Real life application: A line is represented by the equation ax+ by =4 a. When is the line parallel to the x-axis? b. When is the line parallel to the y-axis? c. Give values for a and b such that the line has a slope of 5/8

Answer 1

The equation of a line is given by,

`ax+by=4\text{ ---(1)}`

The general equation of a line is given by,

`y=mx+c\text{ ---(2)}`

Here, m is the slope of the line and c is the y intercept.

Rewrite equation (1) into the form of equation (2).

`\begin{gathered} by=-ax+4 \\ y=(-a)/(b)x+(4)/(b)\text{ ---(3)} \end{gathered}`

Comparing equations (2) and (3), the slope of the line is

m=-a/b and the y intercept c=4/b

a)

A line is parallel to the x axis when the slope is equal to zero.

Therefore, the given line is parallel to the x axis if,

`\begin{gathered} m=0 \\ (-a)/(b)=0 \\ a=0 \end{gathered}`

Since y intercept c=4/b , b cannot be zero.

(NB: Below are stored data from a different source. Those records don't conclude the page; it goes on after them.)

Computed values

We ran DFT-r2SCAN on Sr2CoN2 (I4/mmm, no. 139) and found that its formation energy per atom is -0.7 eV atom⁻¹.
When Ta4C3 (R3m, no. 160) is calculated with DFT-r2SCAN, the formation energy per atom is -0.7 eV atom⁻¹.
We ran r²SCAN+rVV10 on HgSn3SbP (Imm2, no. 44) and found that its formation energy per atom is 0.1 eV atom⁻¹.
We ran DFT-r2SCAN on Y2Pt4Ga3 (Cmce, no. 64) and found that its formation energy per atom is -1.1 eV atom⁻¹.
We ran DFT-r2SCAN on wurtzite MgTe (P63mc) and found that its formation energy per atom is -1.1 eV atom⁻¹. In experiments on MgTe (P63mc), the formation enthalpy is -208 kJ/mol (powder, tabulated experimental enthalpy).
We ran HSEsol on Ag8In8NTe15 (C2, no. 5) and found that its formation energy per atom is -0.3 eV atom⁻¹.
We ran r²SCAN+rVV10 on YCr(BO3)2 (R-3, no. 148) and found that its formation energy per atom is -3.0 eV atom⁻¹.
When BeSiSb2 (I-42d, no. 122) (NSP calculation) is calculated with r²SCAN+rVV10, the formation energy per atom is 0.0 eV atom⁻¹.
We ran HSE06+D3 on Sb2Se3 (Pnma) and found that its formation energy per atom is -0.3 eV atom⁻¹. In the lab, it shows a formation enthalpy of -128.7 kJ/mol (298.15 K, weighted average of two determinations, calorimetry).
We ran DFT-r2SCAN on Ag8Cd16Al7HfO32 (I-42m, no. 121) and found that its formation energy per atom is -1.6 eV atom⁻¹.
When Mg2BiN (Cmcm) is calculated with DFT-r2SCAN, the formation energy per atom is -0.5 eV atom⁻¹.
When Pd4AlSi (Pnma, no. 62) is calculated with DFT-r2SCAN, the formation energy per atom is -0.7 eV atom⁻¹.
When PuIn7 (Fm-3m, no. 225) is calculated with DFT-r2SCAN, the formation energy per atom is -0.2 eV atom⁻¹.
We ran DFT-HSE06 on AlSiCN (Pmn2_1, no. 31) and found that its formation energy per atom is -0.8 eV atom⁻¹.
We ran DFT-r2SCAN on B27 iron monoboride and found that its formation energy per atom is -0.2 eV atom⁻¹. As measured, FeB (Pnma) has a formation enthalpy of -71.13 kJ/mol (298 K).
We ran r²SCAN+rVV10 on CuBe2GaTe4 (I-4, no. 82) and found that its formation energy per atom is -0.4 eV atom⁻¹.
When TaNb4B6 (Cmmm, no. 65) is calculated with DFT-r2SCAN, the formation energy per atom is -0.8 eV atom⁻¹.
When Cu2ZnSnTe2S2 (C2, no. 5) is calculated with r²SCAN+rVV10, the formation energy per atom is -0.4 eV atom⁻¹.
When Tm2Pd3In (P-3m1, no. 164) is calculated with DFT-r2SCAN, the formation energy per atom is -0.9 eV atom⁻¹.
We ran r²SCAN+rVV10 on Hg3Cd8TcTe12 (P1) and found that its formation energy per atom is -0.3 eV atom⁻¹.
We ran r²SCANh on Au8Sc7TiS16 (R-3m, no. 166) and found that its formation energy per atom is -1.4 eV atom⁻¹.
When Ta3O6N (Cm) is calculated with DFT-r2SCAN, the formation energy per atom is -2.8 eV atom⁻¹.
We ran DFT-r2SCAN on manganese pyroantimonate (Fd-3m, no. 227) and found that its formation energy per atom is -1.7 eV atom⁻¹.
We ran OFR2 on Fe5Co2 (R-3m, no. 166) and found that its formation energy per atom is -0.1 eV atom⁻¹.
{"compound": "Mg1 N4 Sn3", "space_group": "Pm3̄m", "method": "HSE06", "formation energy [eV per atom]": 0.3}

So, the given line is parallel to the x axis when a=0 and b≠0.

b)

The line is parallel to the y axis when the slope is undefined.

When the line is parallel to the y axis, the x intercept can be found by putting y=0 in equation (1).

`x=(4)/(a)`

The given line is parallel to the y axis when b=0 and a≠0.

c)

Given, the slope of line is m= 5/8.

From equation (2), the slope of line is m=-a/b.

Therefore,

`\begin{gathered} (-a)/(b)=(5)/(8) \\ (a)/(b)=(-5)/(8) \end{gathered}`

Therefore, we can take a=-5 and b=8 when the line has slope 5/8.